The widow of S.S. Binder, the co-pilot of Flight 182, also felt the verdict was delivered too late. “Too much time has passed since the crash,” Amarjit Bhinder said.
In terms of numbers killed, the 1985 attack was the world’s worst militant air attack prior to Sept. 11, 2001. The relatives had waited two decades for the verdict, and many had traveled to Canada from India and the United States hoping for convictions and closure.
Canada spent $100 million over two decades to punish those responsible for downing an Air-India flight but the end result saw the two persons accused of the conspiracy being acquitted.
Canada’s opposition leader Stephen Harper urged the provincial government of British Columbia to go into appeal against the Vancouver court verdict.
“Today we have lost our families all over again, this time to the Canadian justice system,” said Sanja Lazar, of Bombay, whose entire family died in the crash.

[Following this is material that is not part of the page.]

Compound	Space group	System	Theory	Remark	Result	experiment
Mn2IrN	P-6m2, #187	-	PBEsol	-	density of states within about 0.2 eV of the Fermi level 1.003 states/eV per atom; mean Fermi velocity 3.040 10⁵ m/s; shear modulus (Hill average) 190.1 GPa; Young's modulus (Hill average) 486.1 GPa; elastic constant C11 662.1 GPa; elastic constant C12 170.1 GPa	-
Nb4AuSiC2	P-6m2	(11-20) surface, 7.9 Å film	MACE-MPA-0 (machine-learned potential)	-	surface energy 2.1 J/m2	-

“I’m totally hollow, feeling anger and sorrow like so many other families. I traveled halfway across the earth to witness the Canadian justice system, only to find no justice.”
In an emotional news conference following the verdict in Vancouver, shocked members of several families decried what they said was Ottawa’s insensitivity to their plight.
“They owe it to us. They owe it to the 329 victims of this crime,” said Eddie Madon, of North Vancouver, who lost his father on Flight 182.
“There will be, tragically, some questions that may very well not be answered, just as we know out of 9/11 there are questions that will never be answered, as hard as we look,” McLellan said.
Several family members blasted McLellan. “I am totally appalled that the deputy prime minister would say something like that,” said Lata Pada, who lost her husband and two daughters on Flight 182.
Other victims’ relatives said the inquiry could help prevent future terrorist attacks.
The families have long complained that it took police until late 2000 to file charges in the case. And, despite repeated claims they knew of at least six suspects, police were able to bring only Malik and Bagri to trial.
A third man charged in the crime pleaded guilty in 2003 to a reduced charge. Police blamed what they said was an unwillingness of members of Canada’s Sikh community to cooperate. At least one potential trial witness, Tara Singh Hayer, was murdered before Malik and Bagri were arrested.
The killers of Hayer, a prominent Indo-Canadian newspaper publisher, have never been caught. Bagri had also been charged with attempting to kill Hayer, but that charge was also dropped before it went to trial.